MONROVIA (Reuters) - Scuffles broke out close to the residence of Liberian President Ellen Johnson Sirleaf on Wednesday as supporters clashed with several dozen members of her ruling party who accuse her of favoring close relatives for top government jobs.
Police and U.N. peacekeepers moved in to separate the two rival factions within her Unity Party, a Reuters reporter at the scene said, adding that light injuries were sustained on both sides.
Opponents have long accused the Nobel peace laureate of placing sons and other relatives in key positions in the state oil company, central bank and other agencies. But this is the first public criticism from within her own ruling party.

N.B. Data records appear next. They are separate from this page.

Machine-learning estimates, not calculations

1. Fd-3m NdMg2(100) on P3121 BaZnO2(01-12): ML-r²SCAN+rVV10 (remark: this method failed a lab check: work of separation) W_sep 1.85 J/m²
2. dititanium oxide (10-10)/Pd2B(010) junction: ML-r²SCAN+rVV10 W_sep 4.27 J/m²
3. I4/m Nb5Te4(110) on I4/mcm Fe2B(001): ML-r²SCAN+rVV10 W_sep 2.03 J/m²
4. discandium carbide (0001)/strontium yttrium oxide (100) junction: ML-r²SCAN+rVV10 (remark: this method failed a lab check: work of separation) W_sep 1.1 J/m²
5. NdPt2(110)/ZrRh3(100) junction: ML-r²SCAN+rVV10 W_sep 3.81 J/m²
6. Cmcm BaZnOS(110) on Pnma LaYO3(110): ML-r²SCAN+rVV10 W_sep 1.52 J/m²
7. pentatantalum trisilicide (110)/Mo3Ge(110) junction: ML-r²SCAN+rVV10 W_sep 5.25 J/m²
8. ditungsten boride (001)/HfMo2(110) junction: ML-r²SCAN+rVV10 W_sep 5.47 J/m²
9. iron platinum (101)/RbHoSe2(10-14) junction: ML-r²SCAN+rVV10 (remark: this method failed a lab check: work of separation) W_sep 1.31 J/m²
10. lead(111) coating on potassium chloride (110) (rock salt type): ML-r²SCAN+rVV10 (remark: this method failed a lab check: a work of adhesion's change between two substrates) W_sep 0.29 J/m²
11. tetragonal lead titanate (100)/BaMg2Bi2(0001) junction: ML-r²SCAN+rVV10 W_sep 1.34 J/m²
12. indium(001)/iron diphosphide (010) junction: ML-r²SCAN+rVV10 (remark: this method failed a lab check: work of separation) W_sep 1.51 J/m²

Estimates only: a machine-learned model predicted what each named method would give, and no value below is a calculation or measurement. Some random noise has been added.

If you need the segregation energy (minimum dopant energy over interface sites minus its energy within the semiconductor) for the Au interstitial at the Sb/Si(001) interface (remark: an idealized interface), ML-predicted r2SCAN gives -2.6 eV.
Checked the ML-predicted r2SCAN best-site segregation energy for one Ti atom in an interstitial position where amorphous Ga2O3 meets Si(001) (remark: an idealized interface; a learned potential made the glass) and got -1.79 eV.
With exchange and correlation described by ML-predicted r2SCAN, the dopant segregation energy (best interface site relative to the semiconductor interior, negative if the interface is preferred) for substitutional S in the interfacial region of Sr/Si(111) (remark: an idealized interface) is -1.8 eV.
ML-predicted r2SCAN predicts the solute segregation energy (energy with the dopant at its preferred interface site less that with it in the semiconductor) for the Al_Si substitutional defect placed at the amorphous Al0.5Ca0.5O0.91N0.23-on-Si3Ge(001) interface (remark: an idealized interface; a learned potential made the glass) to be -0.4 eV.
With ML-predicted r2SCAN, the energy of segregation (dopant at the optimal interface site minus dopant in the semiconductor) for an extra Nb atom between lattice sites at the Ga (α-gallium)/SiGe(001) interface (remark: an idealized interface) is -2.2 eV.
Method: ML-predicted r2SCAN; property: bulk-to-interface segregation energy; structure: the Tm/SiGe(110) interface with substitutional Te on the Si site (remark: an idealized interface); value: -2.5 eV.
For the energy of segregation (dopant at the optimal interface site minus dopant in the semiconductor) for an interface between amorphous Hf0.5Zr0.5O1.45N0.36 and Si(001) containing an extra Zr atom between lattice sites (remark: an idealized interface; a learned potential made the glass), the ML-predicted r2SCAN value is about -4.5 eV.
We report the ML-predicted r2SCAN energy of segregation (dopant at the optimal interface site minus dopant in the semiconductor) for one Fe atom in an interstitial position in the interfacial region of ScNi2Ga (relaxed from COD 1523490)/Si(001) (remark: an idealized interface) as about -1.6 eV.
If ML-predicted r2SCAN is used for an interstitial H atom placed at the NiSi2-on-Ge(111) interface (remark: an idealized interface), the resulting interfacial segregation energy is -0.89 eV.
The interface segregation energy (referenced to the dopant inside the semiconductor, negative if the best interface site attracts it) obtained with ML-predicted r2SCAN for the Ni3Sb (relaxed from COD 1537947)/Si(111) heterointerface hosting the N interstitial (remark: an idealized interface) is about -1.0 eV.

“We have come here today to tell her to step down because she has become unpopular in the party,” said Patrick S. Tiah, party chairman on the youth policies that Johnson-Sirleaf put at the center of her winning campaign for a second term last year.
Speaking just before the scuffles broke out, Tiah noted that her son Robert Sirleaf was chairman of the National Oil Company, son Charles was deputy central bank governor and son Fumba head of the National Security Agency.

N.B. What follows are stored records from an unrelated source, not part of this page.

Estimates for ideal, clean interfaces

Crystal, Functional, Remark, Separation work [J m⁻²]
cubic Co(100)/cubic ZrRh3(100), ML-estimated r2SCAN+rVV10, -, 4.29
cubic YIr2(100)/cubic TaIr3(100), ML-estimated r2SCAN+rVV10, -, 5.42
orthorhombic YGe(010)/tetragonal ZnF2(101), ML-estimated r2SCAN+rVV10, this method failed a lab check: work of separation, 1.72
cubic SiGe(110)/cubic Na2S(111), ML-estimated r2SCAN+rVV10, -, 0.31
Estimated by a model fitted to DFT

P63/mmc Ru(10-11) on R3m NiS(10-11) | surrogate r²SCAN+rVV10 | ideal work of separation 3.52 J m-2
Ta2C(10-10)/GeSe(100) | surrogate r²SCAN+rVV10 (remark: this method failed a lab check: work of separation) | ideal work of separation 2.8 J m-2
In(110)/Fe3Al2Si3(001) | surrogate r²SCAN+rVV10 (remark: this method failed a lab check: work of separation) | ideal work of separation 2.38 J m-2
P63/mmc Tb(0001) on R-3m RbNdSe2(10-14) | surrogate r²SCAN+rVV10 (remark: this method failed a lab check: work of separation) | ideal work of separation 1.21 J m-2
Estimated by a model fitted to DFT

[ML-DFT-HSE06] ferroelectric orthorhombic hafnium oxide, defect pair of a Li interstitial and a Fe interstitial (Liᵢ–Feᵢ) (remark: shallow levels aren't counted): (+/−) defect level above the top of the valence band = 5.15 eV
[ML-predicted DFT-HSE06] 4H-SiC (P63mc), Mg on Si's site next to interstitial Cu: binding energy for neutral defects (> 0 is attractive) = 3.35 eV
Machine-learning estimates, not calculations

formula	space group	case	theory	result
AlAs	F-43m	+2 state of S in interstitial configuration, zinc-blende	ML-estimated r2SCAN	migration energy 1.3 eV
Pt	Fm-3m	Cl_Pt + V_Pt complex, fcc	surrogate r2SCAN	rate-limiting migration barrier 0.79 eV
Y3Al5O12	-	C_O–V_O pair in charge state 0, garnet	ML-estimated r2SCAN	diffusion barrier 1.9 eV
GaN	P63mc	Fe_int^0, wurtzite	surrogate HSE06	migration barrier 0.88 eV
SiC	F-43m	In on C moving with a neighbouring V_C in charge state -2, 3C	ML-predicted r2SCAN	kinetic barrier to long-range diffusion 5.29 eV
monoclinic HfO2	-	interstitial Sc atoms in the +3 charge state	ML-r2SCAN	hopping barrier for long-range diffusion 2.47 eV
rutile TiO2	-	+2 state of Zr in interstitial configuration	estimated HSE06	migration energy 1.78 eV
GeO2	P42/mnm	interstitial S atoms, q = +2, rutile	ML-estimated HSE06	hopping barrier for long-range diffusion 1.41 eV
hexagonal La2O3	-	Ba interstitial carrying total charge +2	ML-estimated HSE06	migration barrier 1.2 eV
litharge-type SnO	-	interstitial Mo atom carrying total charge +2	estimated HSE06	migration barrier 1.11 eV
tetragonal ZrO2	-	Se on the O site paired with a O vacancy with charge +2	surrogate r2SCAN	migration barrier 2 eV
GaAs	F-43m	+3 state of F substituting As and migrating via a As vacancy, zinc-blende	ML-HSE06	energy barrier for diffusion (excluding formation) 2.2 eV
Si2N2O	-	diffusing S interstitials, q = +2, orthorhombic	ML-predicted r2SCAN	rate-limiting migration barrier 1.01 eV
BeO	P63mc	interstitial Fe atoms with charge +2, wurtzite	ML-r2SCAN	rate-limiting migration barrier 1.7 eV
GaSb	F-43m	Ga-site Si with an adjacent Ga vacancy with charge -2, zinc-blende	ML-r2SCAN	activation energy for migration 1.84 eV
zinc-blende ZnSe	-	Nb atom at an interstitial site with charge +3	ML-predicted r2SCAN	long-range migration barrier 1.38 eV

“Liberia is not her family’s property. All we are saying is for her to step down from the party. It is the party that made her and sold her to the Liberian people,” he said, adding that at least 17 family members had positions in government.

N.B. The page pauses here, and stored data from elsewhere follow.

Surrogate-model predictions

ML-estimated r2SCAN+rVV10 gives TiN(001) on Pd2Si(10−11) (Fe2P structure) (remark: this method has passed no lab check, and failed one on pairs that react) a work of separation of 1.59 J/m^2.

ML-estimated r2SCAN+rVV10 predicts that Pd(100) [Fm$\bar{3}$m] deposited on Zr$_3$Te(110) [I$\bar{4}$] has a work of separation of 5.23 J/m^2.

ML-estimated r2SCAN+rVV10 gives Y$_2$Ge$_2$O$_7$(100) [P4$_3$2$_1$2] deposited on ZnAl$_2$S$_4$(111) [Fd$\bar{3}$m] a work of separation of 1.52 J/m^2.

ML-estimated r2SCAN+rVV10 predicts that Zn(0001) on Al-ended V2AlC(0001) (211 MAX structure) (remark: this method has passed no lab check, and failed one on pairs that react) has a work of separation of 1.7 J/m^2.

ML-estimated r2SCAN+rVV10 predicts that MgPd(111) [Pm$\bar{3}$m] deposited on TaN(100) [Fm$\bar{3}$m] has a work of separation of 2.03 J/m^2.

ML-estimated r2SCAN+rVV10 gives MnAl(001) [P4/mmm] deposited on ZnAl$_2$Se$_4$(100) [I$\bar{4}$] (remark: this method failed a lab check: work of separation) a work of separation of 1.29 J/m^2.

ML-estimated r2SCAN+rVV10 gives Ag(111) [Fm$\bar{3}$m] deposited on MoC(10$\bar{1}$1) [P$\bar{6}$m2] a work of separation of 2.42 J/m^2.

ML-estimated r2SCAN+rVV10 predicts that C2/m Ti8Se3(001) on Fm-3m PrH2(110) has a work of separation of 1.73 J/m^2.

Estimates for ideal, clean interfaces

Task: estimate the ML-estimated r²SCAN+rVV10 result for a CoAl(110) (Pm-3m)/CdSe(100) (F-43m) junction (remark: this method failed a lab check: work of separation).
Answer: W_sep 1.84 J/m2

Task: estimate the ML-estimated r²SCAN+rVV10 result for an YAg(110) (Pm-3m)/Ca3BiN(100) (Pm-3m) junction (remark: this method failed a lab check: work of separation).
Answer: W_sep 1.5 J/m2

Q: What does ML-estimated r²SCAN+rVV10 give for a Pd3Sn(100) (Pm-3m)/RbYS2(11-20) (R-3m) junction (remark: this method failed a lab check: work of separation)?
A: The W_sep is 1.37 J/m2.

Q: What does ML-estimated r²SCAN+rVV10 give for Fm-3m Ir(100) on Pm-3m HfRu(110)?
A: The W_sep is 6.07 J/m2.

Task: estimate the ML-estimated r²SCAN+rVV10 result for a W(110) (Im-3m)/BaMg2Sb2(10-11) (P-3m1) junction (remark: this method failed a lab check: work of separation).
Answer: W_sep 1.61 J/m2

Task: estimate the ML-estimated r²SCAN+rVV10 result for a CaMg2Bi2(0001) (P-3m1)/Tm2O2S(0001) (P-3m1) junction.
Answer: W_sep 1.01 J/m2

Task: estimate the ML-estimated r²SCAN+rVV10 result for Pm-3m Ni3Si(111) on P63/mmc La(0001).
Answer: W_sep 3.17 J/m2

Task: estimate the ML-estimated r²SCAN+rVV10 result for an YSi2(10-10) (P6/mmm)/Ir(110) (Fm-3m) junction.
Answer: W_sep 5.02 J/m2

Task: estimate the ML-estimated r²SCAN+rVV10 result for a BAs(110) (F-43m)/MgSiN2(100) (Pna21) junction.
Answer: W_sep 2.12 J/m2

Task: estimate the ML-estimated r²SCAN+rVV10 result for a NbIr3(110) (Pm-3m)/TiRe(100) (Pm-3m) junction.
Answer: W_sep 5.81 J/m2

Q: What does ML-estimated r²SCAN+rVV10 give for the CoSi2(110) (fluorite type)–Ag(001) interface (remark: this method has passed no lab check, and failed one on pairs that react)?
A: The W_sep is 2.28 J/m2.

Task: estimate the ML-estimated r²SCAN+rVV10 result for a Ga(111) (Cmce)/Bi2Te3(0001) (R-3m) junction (remark: this method failed a lab check: work of separation).
Answer: W_sep 0.55 J/m2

The demonstrators dispersed after Johnson Sirleaf received a delegation of protesters in her residence. John Ballout, a Unity Party senator present at the meeting, said that Johnson Sirleaf had promised to address their concerns in coming days.
Johnson Sirleaf is Africa’s first elected female head of state and won the 2011 Nobel peace prize jointly with women’s rights activists Leymah Gbowee, a fellow Liberian, and Tawakel Karman of Yemen.
Despite resources ranging from iron ore to fertile agricultural land, many Liberians remain mired in poverty and Johnson Sirleaf has faced calls to step up the fight against official corruption.